Qualities of a great hiring process

Photo by Clem Onojeghuo on Unsplash

#1. There’s a plan.

Have you heard of a start-up interviewing for a very well compensated leadership position where the interviewer said “I don’t really know what to ask in these things”? I’m sad to say that I have. I’m not here to shame anyone; the start-up in question was hiring for a position that would have undoubtedly helped to improve their hiring process. Nevertheless, it wasn’t the best indicator of an organized, well-managed company. Please dedicate some time to making sure you’re never in this position.

#2. The whole team is involved.

With the best of intentions, sometimes founders or team leaders will try to run the entire hiring process on their own to help protect others’ time and focus. While the thoughtfulness here is appreciated, there are a billion reasons to not do this.

#3. Company values are on display.

I found myself in a tricky situation once. I was working with a company that claimed diversity was one of their values, but none of their incoming team members were from under-represented groups in tech.

#4. Assignments are paid.

This one is pretty straightforward, so I’ll keep it short. If you’re asking candidates to complete hours and hours of work, please pay them.

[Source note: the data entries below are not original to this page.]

Experimental results

formula & method & monoclinic angle β [°] \\
\hline
AgVO3 (α) & experiment & 99.69 \\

Measured properties

Experiment gives DyRhSn (P-62m, Fe2P type, relative to BaSnO3 at 295 K, for Sn, 295 K) an isomer shift of 1.79 mm/s.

The band gap is 3.5 eV for CsAl0.33W1.67O6, 0 eV for BaCo₂Al₉, 4.2 eV for cadmium aluminum sulfide (CdAl₂S₄), 0 eV for Zr₂Al, 0 eV for americium (Am) and 14.2 eV for argon.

#5. Communication is flowing.

Ghosting during the interview process has become a more prominent topic lately. This is obviously a red flag for candidates, and — for me as an Ops leader — an indication of some seriously broken processes and overworked team members in your organization.

#6. Feedback is welcome.

Remember that company I referenced in the first point — the one with the disorganized, directionless interview process? Every stage of that company’s interview process was rough. So rough that, for better or for worse, I felt compelled to give their CEO some constructive, honest, and kind feedback.

#7. People aren’t overburdened.

This goes for both your existing team members and the candidates you’re interviewing.

#8. It’s a fun, exciting time!

Saving the best for last. Bringing in new team members should (in most circumstances) be an exciting time for all involved parties. Your company is growing. You’re expanding your area of impact as an organization. This is a good thing.